In a previous post, I described how vCards are used throughout standards-based scheduling and calendaring systems. Many different vCard standards coexist in today’s organizations. I also described how directory services, especially LDAP (the Lightweight Directory Access Protocol), are the well-established means to enable wide secure access to the information in vCards. In this post I discuss current efforts that will expand these existing standards to support buildings and their systems.
The most frequently scheduled building-based resources are public rooms and building systems. Public rooms are invited to meetings as are other attendees. Smart buildings can optimize energy use while preserving amenity if they know when and by whom the building will be used.
An enterprise scheduling may include hundreds of schedulable conference rooms. These resources are generic to some extent, but the potential scheduler would like to filter the list. Show me the conference rooms that are near me, and that will seat at least 8 people, have an internet connection, and have a projection screen. If there is a cost, show me what each costs per hour.
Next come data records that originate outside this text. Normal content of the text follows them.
Simulation summary

1. SnCuF6 (No. 2), (010) slab, outermost layer F, subsurface 2 F: DFT (r2SCAN) direction-averaged surface stress (tensile positive) 0.2 N/m
2. β-bismuth tetratitanate, (010) slab, outermost layer Bi2Ti4O11, subsurface Bi2Ti4O11: DFT (r2SCAN) direction-averaged surface stress (tensile positive) 0.6 N/m
3. NbZnAl (Imma), (110) surface, ending in half a plane of Nb over ZnAl: DFT (r2SCAN) direction-averaged surface stress (tensile positive) 1.7 N/m
4. MnLaSiN (No. 129), (101) slab, outermost layer La, subsurface Mn: DFT (r2SCAN) direction-averaged surface stress (tensile positive) 0.3 N/m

Crystal	Symmetry	Case	Theory	Remark	Result
cubic cadmium sulphide	F-43m, no. 216	Sb substituting for Cd	r²SCAN	-	distance from the Sb atom to its nearest neighbour, S (charge +3) 2.37 Å; displacement of the Sb atom from the lattice site (charge +3) 0.00 Å; distance from the Sb atom to its nearest neighbour, S (charge +2) 2.50 Å; displacement of the Sb atom from the lattice site (charge +2) 0.03 Å
zinc-blende InAs	F-43m	Fe on In's site, neutral, 5 unpaired electrons, 1e20 defects/cm³	PBEsol (partly with r²SCAN force constants) + T-matrix and Boltzmann transport	the same calculation in r2SCAN missed its lab check; leaves out scattering by the defect's spin or reorientation; the host's gap nearly or wholly closes in this functional	lattice thermal conductivity at 300 K (free paths limited by boundaries to 20 nm) 2.71 W/(m K); lattice thermal conductivity at 300 K (free paths limited by boundaries to 100 nm) 5.40 W/(m K); lattice thermal conductivity at 300 K (free paths limited by boundaries to 1000 nm) 10.2 W/(m K)
alpha-quartz silica	-	Pt in an interstitial position, q = +1, S = 1/2, approximately C2 symmetry	DD-PBE0 on HSE06 geometries	-	net spin on all the O atoms 0.19 electrons; net spin on all the Pt atoms 0.81 electrons; net spin on all the Si atoms 0.00 electrons
amorphous InGaZnO4 of low density (5.53 g/cm³)	-	Ga atom (bonded to 5 O; 3.69 Å from the defect) at interstitial H (charge -1; as a hydroxyl; nearest metals Zn at 2.3 Å, Zn at 2.4 Å, Ga at 3.0 Å, In at 3.0 Å and Zn at 3.0 Å)	r²SCAN	not checked against measurements; a learned potential made the glass; metals trap two of the electrons, and in HSE06 such forms are almost never as stable as charge +1; includes a lasting rearrangement of the glass; without the cell's charged background, about 0.2 eV higher per unit of positive charge; with the core hole its sign may differ	initial-state Ga 1s binding-energy shift (relative to its element's mean in the defect-free film) -0.30 eV; initial-state Ga 1s binding-energy shift (relative to the same atom without the defect) 0.05 eV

Two things stand in the way of adding this as a standard function. Today, there is no standard for what the names of each of these features is. In other words, there is no Resource vCard standards for rooms. The second is that there is no source for this information. Few want to take on an additional data maintenance task to enter this information or to keep it up to date. Fortunately, there is a solution to both of these problems, and that solution is BIM. More particularly, the solution lies in COBie Lite.
COBie Lite describes a strongly typed and validateable data model. COBie Lite has been stripped of all process, it does not matter what the source of the information is. The information in COBie Lite can be exported from the BIM used to design and build a building. COBie Lite provides a formal definition of the information that should be collected during commissioning. COBie can be imported into all of the major Computerized Maintenance Management Systems (CMMS). Today these systems are roach motels holes of COBie—data checks in, it doesn’t check out. That can and will change.
There are many sources of COBie lite. In each of them, the information is created or maintained to support an existing business process. A standard transform of COBie Lite can produce all the information needed for a standard Resource vCard for rooms. I call this standard the BIMcard.
Building-based systems also face problems of dynamic integration. Traditional building management systems are highly proprietary. Even when fronted by standards-based middleware, say a Tridium JACE exposing oBIX, it is still hard to integrate with business functions in any scaleable way. Let me be clear what I mean by scaleable. A BAS might take one engineer one week to link up BAS and some fixed enterprise functions. To link up 5 buildings might take a single engineers 5 weeks, or a 5 engineers one week. If it was a scalable process, we might expect the 5 engineers could integrate 100 buildings in two weeks. If the buildings can integrate themselves, that number goes way up.
A common BIM-based model provides a path forward. A commissioning report can produce an equipment-only COBie-based BIM. If there is a building model from construction, no matter how incomplete, it can provide a framework to host that COBie-based BIM. A profile for Building System Resource vCards can be defined based again upon COBie Lite. BIMcards, then become the searchable entrée to the systems in buildings. It is not hard to imagine BIMcards for temporary equipment, wherein they can register themselves in the building.